Negative information is less distracting to older adults than younger adults

Briana Kennedy is a postdoctoral scholar in the Emotion & Cognition Lab at USC. She, Ringo Huang, and Mara Mather recently published a manuscript outlining their recent findings; they found that compared to younger adults, older adults are less distracted by negative information, despite both younger and older adults being distracted by positive information. The study is currently in press in Emotion.

Negative information is less distracting to older adults than younger adults

When we think about cognitive changes with age, we normally think about changes in memory or the way we make decisions. But our attention changes with age, too. And a recent study suggests that the way our attention is distracted by emotion differs between younger and older adults – but probably not in the way you’d expect.

We found that older adults were less distracted by negative emotional information compared to younger adults, even though both younger and older adults were distracted by positive information. We think this can tell us a lot about how to communicate with members of the community, may eventually help identify strategies that other people can use to overcome negative experiences, and teach us more about how our attention changes with age.

Attention is a limited resource

At any given moment, things are happening in our environment that we aren’t noticing because there is simply too much information to pick up on. The reason that this isn’t a very big problem is because our attention can usually prioritize the most important information for us. For example, we can focus on the roadway while we’re driving and brake when the car in front of us puts its brake-lights on.

Usually, our attention prioritizes information that matches our current goals or is particularly attention-grabbing. As it turns out, our attention also prioritizes information that is especially emotional. And this priority for emotion can be so great that it can keep us from seeing other things that we are actively looking for. That is – emotion can distract us. For example, if we saw a sexual or gruesome scene on a billboard on the side of the freeway, we might get distracted from seeing the brake-lights on the car in front of us.

Distraction by emotion

One way to test how much people are distracted by emotion is to show them emotional pictures while they are trying to complete a task. This type of test produces an effect known as emotion-induced blindness. In a typical emotion-induced blindness experiment, many pictures flash quickly, one at a time, at a rate of ten images per second, on a computer screen. Participants have a simple job: look for the one picture that is rotated to the left or the right, and then report the direction it was rotated. Even though the pictures are flashing very quickly, participants are usually very good at reporting the direction of the one rotated picture. But when an emotional picture comes before the rotated picture, participants have difficulty reporting the direction of the rotated picture. Emotion-induced blindness refers to this lack of ability to notice a task-relevant picture that appears soon after something emotional.

Older adults are less distracted by negative images than younger adults

Until now, emotion-induced blindness was only observed in younger adults and never tested in older adults. But we were interested in whether this phenomenon might change as people get older, because of our and others’ work that indicates that emotional processing changes with age. We found that both younger and older adults were distracted by emotionally positive images, but compared to younger adults, older adults were less distracted by emotionally negative images. These results suggest that older adults filter negative information differently than younger adults – their attention doesn’t prioritize negative images as much as the younger adults’ attention does, even though younger and older adults similarly prioritize positive images.
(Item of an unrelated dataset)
0.6667, 0.1829], ["N", 0.3333, 0.1667, 0.1829], ["N", 0.5, 0.5, 0.1829], ["N", 0.6667, 0.8333, 0.1829], ["N", 0.5, 0.0, 0.1829], ["N", 0.6667, 0.3333, 0.1829], ["N", 0.8333, 0.6667, 0.1829], ["N", 0.8333, 0.1667, 0.1829], ["Ga", 0.0, 0.5, 0.2253], ["Ga", 0.1667, 0.8333, 0.2253], ["Ga", 0.0, 0.0, 0.2253], ["Ga", 0.1667, 0.3333, 0.2253], ["Ga", 0.3333, 0.6667, 0.2253], ["Ga", 0.3333, 0.1667, 0.2253], ["Ga", 0.5, 0.5, 0.2253], ["Ga", 0.6667, 0.8333, 0.2253], ["Ga", 0.5, 0.0, 0.2253], ["Ga", 0.6667, 0.3333, 0.2253], ["Ga", 0.8333, 0.6667, 0.2253], ["Ga", 0.8333, 0.1667, 0.2253], ["N", 0.1667, 0.6667, 0.2392], ["N", 0.3333, 1.0, 0.2392], ["N", 0.1667, 0.1667, 0.2392], ["N", 0.3333, 0.5, 0.2392], ["N", 0.5, 0.8333, 0.2392], ["N", 0.5, 0.3333, 0.2392], ["N", 0.6667, 0.6667, 0.2392], ["N", 0.8333, 1.0, 0.2392], ["N", 0.6667, 0.1667, 0.2392], ["N", 0.8333, 0.5, 0.2392], ["N", 0.0, 0.8333, 0.2392], ["N", 1.0, 0.3333, 0.2392], ["H", 0.3333, 1.0, 0.2613], ["H", 0.1667, 0.1667, 0.2613], ["H", 0.3333, 0.5, 0.2613], ["H", 0.5, 0.8333, 0.2613], ["H", 0.6667, 0.6667, 0.2613], ["H", 0.6667, 0.1667, 0.2613], ["H", 0.8333, 0.5, 0.2613], ["H", 0.0, 0.8333, 0.2613], ["H", 1.0, 0.3333, 0.2613], ["O", 0.6742, 0.7647, 0.8554], ["Sn", 0.6599, 0.509, 0.9337], ["O", 0.5253, 0.5438, 0.9589], ["O", 0.6599, 0.9847, 0.6906], ["Ta", 0.7856, 0.7071, 0.8736], ["O", 0.4013, 0.7693, 0.8647], ["O", 0.8799, 0.0657, 0.9145], ["Sn", 0.3259, 0.5535, 0.7264], ["O", 0.347, 0.7106, 0.6451], ["O", 0.4778, 0.3345, 0.6933], ["O", 0.3994, 0.5627, 0.6856], ["O", 0.0033, 0.3203, 0.7493], ["Sn", 0.4798, 0.9199, 0.711], ["O", 0.6596, 0.1491, 0.9114], ["Ta", 0.084, 0.9666, 0.8327], ["O", 0.2652, 0.0155, 0.8106], ["O", 0.7787, 0.5943, 0.8442], ["Sn", 0.3156, 0.5608, 0.8689], ["O", 0.1193, 0.6246, 0.9126], ["O", 0.0202, 0.4761, 0.7956], ["O", 0.5194, 0.3337, 0.9093], ["O", 0.0747, 0.3498, 0.9118], ["Sn", 0.4341, 0.4477, 0.8004], ["Ta", 0.0668, 0.1803, 0.9314], ["O", 0.4714, 0.9338, 0.7542], ["O", 0.27, 0.7941, 0.7028], ["O", 0.9972, 0.6454, 0.6912], ["Sn", 0.3282, 0.9113, 0.7839], ["O", 0.8579, 0.3222, 0.6933], ["O", 0.7066, 0.2152, 0.7525], ["O", 0.4713, 0.089, 0.7078], ["Sn", 0.9351, 0.9354, 0.734], ["O", 0.631, 0.6156, 0.795], ["O", 0.0085, 0.7925, 0.8125], ["O", 0.8177, 0.8357, 0.6932], ["O", 0.9512, 0.1053, 0.7006], ["Ta", 0.2015, 0.5517, 0.8063], ["O", 0.5211, 0.0622, 0.8006], ["O", 0.1452, 0.5335, 0.7019], ["O", 0.6129, 0.8534, 0.7934], ["O", 0.0171, 0.5103, 0.6447], ["Sn", 0.9994, 0.6706, 0.9375], ["O", 0.1581, 0.3451, 0.9605], ["O", 0.7727, 0.4522, 0.7899], ["O", 0.0762, 0.0923, 0.7566], ["O", 0.019, 0.0722, 0.816], ["O", 0.3241, 0.3909, 0.8767], ["Sn", 0.6084, 0.6611, 0.6807], ["Sn", 0.4974, 0.166, 0.9375], ["O", 0.1722, 0.3376, 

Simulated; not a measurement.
{"formula": "RhSbSe", "space_group": "Pmn2_1", "property": "optical response and colour of a metal", "method": {"name": "r²SCAN", "program": "dft", "known_error": "In our tests on 21 metals, its reflectance near 633 nm missed the measured one by 4 percentage points in the median, but by 19 to 28 in copper, TiN and AuAl₂, and in an earlier test by 38 in VN."}, "notes": ["The spectrum is that of independent particles, without local fields or spin–orbit coupling. The free electrons' damping isn't calculated, but taken as 0.1 eV. The transitions between bands are smeared by 0.1 eV, and their lifetimes, which would smooth peaks and dips, are left out.", "A reflectance is a flat surface's at normal incidence, and the colour is that of its mirror reflection in daylight. They and ε are means over polarisations. The film is free-standing and has that mean ε, and the sunlight is AM1.5G. The sphere is far smaller than the wavelength, and a value for a range is a mean over photon energy."], "caution": "Some of these results are doubtful; see the notes after them.", "values": {"unscreened_plasma_energy_of_free_electrons_eV": null, "polarisation_of_plasmon_and_onset": "none, as they are those of the mean ε", "lowest_plasmon_eV": null, "interband_onset_eV": 0.94, "reflectance_percent": {"450 nm": 51, "550 nm": 49, "633 nm": 49, "650 nm": 49}, "permittivity_at_633_nm": {"ε1": 20, "ε2": 19}, "interband_ε2": {"0.5 eV": 0.02, "0.75 eV": 0.4, "1 eV": 1.4, "1.25 eV": 3.5, "1.5 eV": 10, "2 eV": 19, "3 eV": 21, "5 eV": 11}, "colour_CIELAB": {"L*": 76, "a*": 0, "b*": -2, "C*": 2}, "sunlight_absorbed_by_an_opaque_piece_percent": 53, "daylight_through_a_10_nm_film_percent": 20, "width_of_hyperbolic_range_eV": 0.0, "absorption_of_a_small_sphere_in_water_um2_per_um3": {"400 to 700 nm": 7.7, "700 to 1350 nm": 1.1}, "mean_interband_ε2_from_800_to_2500_nm": 2.8}, "structure": {"cell": {"a": 3.895, "b": 5.142, "c": 6.226}, "sites": [["Rh", "2a", 0, 0.2431, 0], ["Sb", "2a", 0, 0.4635, 0.372], ["Se", "2a", 0, 0.0481, 0.6276]], "relaxed_in": "r²SCAN", "starting_structure": "a calculated one from the Alexandria database"}, "ground_state": {"method": "r²SCAN", "program": "dft", "energy_above_hull_meV_per_atom": 13, "magnetic_order": "none"}, "notes_on_the_results": {"notes": ["In this method it is a semimetal, whose few free carriers depend on how the Fermi level is smeared. Their plasma energy comes out about 0.9 eV (1.0 along a, 0.7 along b and 0.9 along c), which is too rough to count as a value, and the plasmon gets none either.", "Up to 8 eV, the mean ε₂ of the transitions between bands has a local peak of 23 at 2.6 eV. It first reaches 1 at 0.94 eV.", "At 633 nm, depending on the polarisation, it reflects 52% along a, 49% along b and 47% along c, a contrast of 5 points.", "The absorption of a small sphere of it in water has no strong, clear peak between 0.5 and 5 eV, but rises to 51 μm² per μm³ by 5 eV. The sphere's plasmon needs ε₁ near −3.5 and a small ε₂.", "From 6.68 eV to 7.43 eV, ε₁ is negative for one polarisation and positive for another, and that is the widest of several such stretches. But to count as hyperbolic it has to be larger in size than ε₂ in both, and no such range is 0.05 eV wide. Within that stretch it comes nearest at 6.96 eV, where ε is 0.97 + 4.8i along a, −1.7 + 5.3i along b and 0.02 + 3.7i along c.", "The remaining notes are on the crystal's structure and ground state.", "The crystal lies 13 meV per atom above another structure of this formula, one from the Materials Project in space group P2_13."]}, "run_times": {"this_property": ["r²SCAN single point with independent-particle optics (6 atoms, 480 k-points, 240-point k-mesh for the optics, 97 bands, k·p interpolation between the k-points): 98 s on 4 vCPUs (Intel Xeon)."]}}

Age differences in the priority for emotion: the positivity effect

Our findings are consistent with previous findings that older adults tend to prioritize positive information and deprioritize negative information compared to younger adults. Known as the “positivity effect,” this is often found when participants must remember emotional images – compared to younger adults, older adults tend to remember positive images better and negative images worse.

One prominent theory proposes that the positivity effect represents a shift in emotional priorities due to a difference in the perspective of time: older adults view their time left in life as limited, so they no longer have to learn from negative experiences and instead optimize positive experiences. A central part of this theory is that older adults maintain a chronic goal of prioritizing positive and deprioritizing negative information.

The positivity effect in early attention and its implications

What makes our new findings striking is that we found evidence of the positivity effect in such early attention – older and younger adults were distracted differently by the same negative images that appeared only a fraction of a second before the rotated image they were looking for. This means that older adults seem to view their world with a filter that cares less about negative information than younger adults – to the point that without even having time to think and reflect about what they are seeing, they give less attention to it.

We think these results carry important implications. Consider communicating information throughout a community. Whereas younger adults may give special attention to public service announcements or posted information that has a negative spin, older adults may not be attracted to the same information and instead reserve their prioritized attention for something more positive. Older adults may also be able to teach us how to pay less attention to negative information, which could be helpful to develop strategies to aid people living with anxiety or PTSD. Moreover, by understanding how older adults change their priority for emotion, we may better understand the way the brain – particularly our attention – changes with age.

 

This study was funded by the National Institute on Aging; grant numbers RO1AG025340 and F32AG057162.